Peter Beinart: In His Own Words
On what moved him to write his piece now:
After the rise of Avigdor Lieberman, the lack of shock and outrage in the organized American Jewish community made me feel like there was something wrong.
The second thing that had an impact on me was having small children and starting to think about what kind of Zionist identity was available to them. I increasingly came to feel they might be forced to choose between the collapsing Zionism of most secular American Jews and a quite illiberal Zionism that exists in large parts of the Orthodox world.
It seemed to me that the struggle for a third option, to revive a liberal Zionism, is the great challenge of this generation.
The third thing that affected me on an emotional level, not on an intellectual level — but we all operate on both emotional and intellectual levels — was the story in the New York Times during the Gaza War about the house where, when the relief workers came in, the parents were found dead and some of the small children were still alive.
I understand war is hell. And had I felt that the people in power in Israel today were people I trusted to wrestle with the moral agonies of these kinds of situations, it would have been easier for me to move on. But I don’t trust the people who are running Israel right now to make these kinds of calculations anymore. And I don’t trust the American Jewish leadership, because the American Jewish leadership is not willing to criticize this or any government in Israel.

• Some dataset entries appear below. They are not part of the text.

## Zr2GaN (P63/mmc), neutral Ga vacancy, 32-atom cell
mBEEF results
density of states within about 0.4 eV of the Fermi level: 0.405 states/eV per atom

## TiNi$_{2}$ZnAl$_{4}$ (I4/mmm, No. 139)
HSEsol results
density of states within about 0.4 eV of the Fermi level: 0.317 states/eV per atom

## Cu$_{2}$HgSiSe$_{2}$Te$_{2}$ (Fmm2, No. 42)
LDA results
density of states within about 0.4 eV of the Fermi level: 0.174 states/eV per atom

## Sc$_{2}$IrCrO$_{8}$ (Cmmm, No. 65), neutral oxygen-site vacancy ($\mathrm{V_{O}}$) (next to 1 Ir and 2 Sc), 24-atom cell
r²SCAN results
remark: doubtful
density of states within about 0.4 eV of the Fermi level: 0.259 states/eV per atom
spin polarisation near the Fermi level: 56.35 %
net spin moment of the cell: 4.009 μB
largest spin moment on one atom: 1.780 μB

## L12 PdCu3 (Pm-3m)
HISS results
density of states within about 0.4 eV of the Fermi level: 0.228 states/eV per atom

## NbMoRuC (P-6m2, No. 187), substitutional tantalum impurity at the niobium site ($\mathrm{Ta_{Nb}}$), 1 in 8
mBEEF results
density of states within about 0.4 eV of the Fermi level: 0.589 states/eV per atom

## Ba$_{2}$Ag$_{4}$Sn$_{3}$Ge (P-4m2, No. 115), neutral germanium self-interstitial ($\mathrm{Ge_{i}}$), 30-atom cell
BEEF-vdW results
density of states within about 0.4 eV of the Fermi level: 0.446 states/eV per atom

## GeSi$_{15}$ (R3, No. 146)
r2SCAN+SOC results
remark: doubtful
density of states within about 0.4 eV of the Fermi level: 0.109 states/eV per atom

## AlB2-type MoB$_{2}$, neutral molybdenum-site vacancy ($\mathrm{V_{Mo}}$), 24-atom cell
r2SCAN+rVV10 results
remark: doubtful: the average over energy may be far from the value at the Fermi level itself, and can even change the other way
density of states within about 0.4 eV of the Fermi level: 0.437 states/eV per atom

## SrMg4La5 (P4/mmm), neutral Mg-on-La antisite (13-fold site), 40-atom cell
HSE06 results
density of states within about 0.4 eV of the Fermi level: 0.923 states/eV per atom

## HfNi$_{4}$Si$_{2}$ (P4$_{2}$/mnm, No. 136)
AM05 results
density of states within about 0.4 eV of the Fermi level: 0.749 states/eV per atom

## Hf3TiSe6Te2 (P2/m), Sb substituting for Se (next to 3 Hf), 1 in 24
rVV10 results
density of states within about 0.4 eV of the Fermi level: 0.392 states/eV per atom

## Cr3Si-type Mo$_{3}$Al, substitutional silicon impurity at the aluminum site ($\mathrm{Si_{Al}}$), 1 in 8
PBEsol results
density of states within about 0.4 eV of the Fermi level: 0.451 states/eV per atom

## rock-salt PuS, substitutional selenium impurity at the sulfur site ($\mathrm{Se_{S}}$), 1 in 16
LDA results
density of states within about 0.4 eV of the Fermi level: 2.809 states/eV per atom
spin polarisation near the Fermi level: 86.18 %
net spin moment of the cell: 86.93 μB
largest spin moment on one atom: 4.785 μB

## Y$_{2}$Ir$_{3}$Si$_{5}$ (C2/c, No. 15), substitutional indium impurity at the silicon site ($\mathrm{In_{Si}}$) (site 3 of 3), 1 in 20
HSE06 results
density of states within about 0.4 eV of the Fermi level: 0.264 states/eV per atom

## SnGe5Si8 (R3m), neutral Ge interstitial, 42-atom cell
HISS results
density of states within about 0.4 eV of the Fermi level: 0.091 states/eV per atom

On the extent and limits of debate on the Middle East in America:
I think we suffer from a distinct absence of Palestinian voices, particularly after the death of Edward Said. Whatever you thought about him, he was the one really high-profile Palestinian, or at least Arab thinker.
I think the other weakness in our public debate is the timidity in Congress. I think there’s no question that the perceived power of AIPAC and of other pro-Israel organizations makes members of Congress more inhibited than they would otherwise be in being critical of Israel. Or if you look at the case of Chas Freeman, for instance, in his appointment to head the National Intelligence Council, or the case of Rob Malley, for instance, of not getting a position.
On a two-state solution to the Israeli-Palestinian conflict:
I hope it’s feasible. We will never know how difficult it is to remove tens of thousands, maybe even hundreds of thousands, of settlers from the West Bank until Israel tries.
On the ultimate limits to equality in Israel:
If you have a Jewish right of return in Israel, if you have the national anthem be Hatikvah, if you have the flag as it is today, it is a Jewish state and therefore, inevitably and tragically, any non-Jew in Israel will not have the same equal citizenship as he or she would have in a state that has no religious or ethnic identity. I am not a supporter of a secular, binational state; I just don’t think it’s realistic. But that is a far cry from accepting the policies of the Israeli government that make it very difficult for Israeli Arab citizens to buy land, that lead to chronic underdevelopment, under-education in Arab areas and that, in the case of the Lieberman agenda, lead to a whole series of efforts, basically accusing Israeli Arabs of treason, of limiting their rights, and I think potentially even creating the kind of climate that leads to a more serious discussion of their expulsions.
I accept the tragic necessity of a Jewish state that can never be as fully liberal as I would like.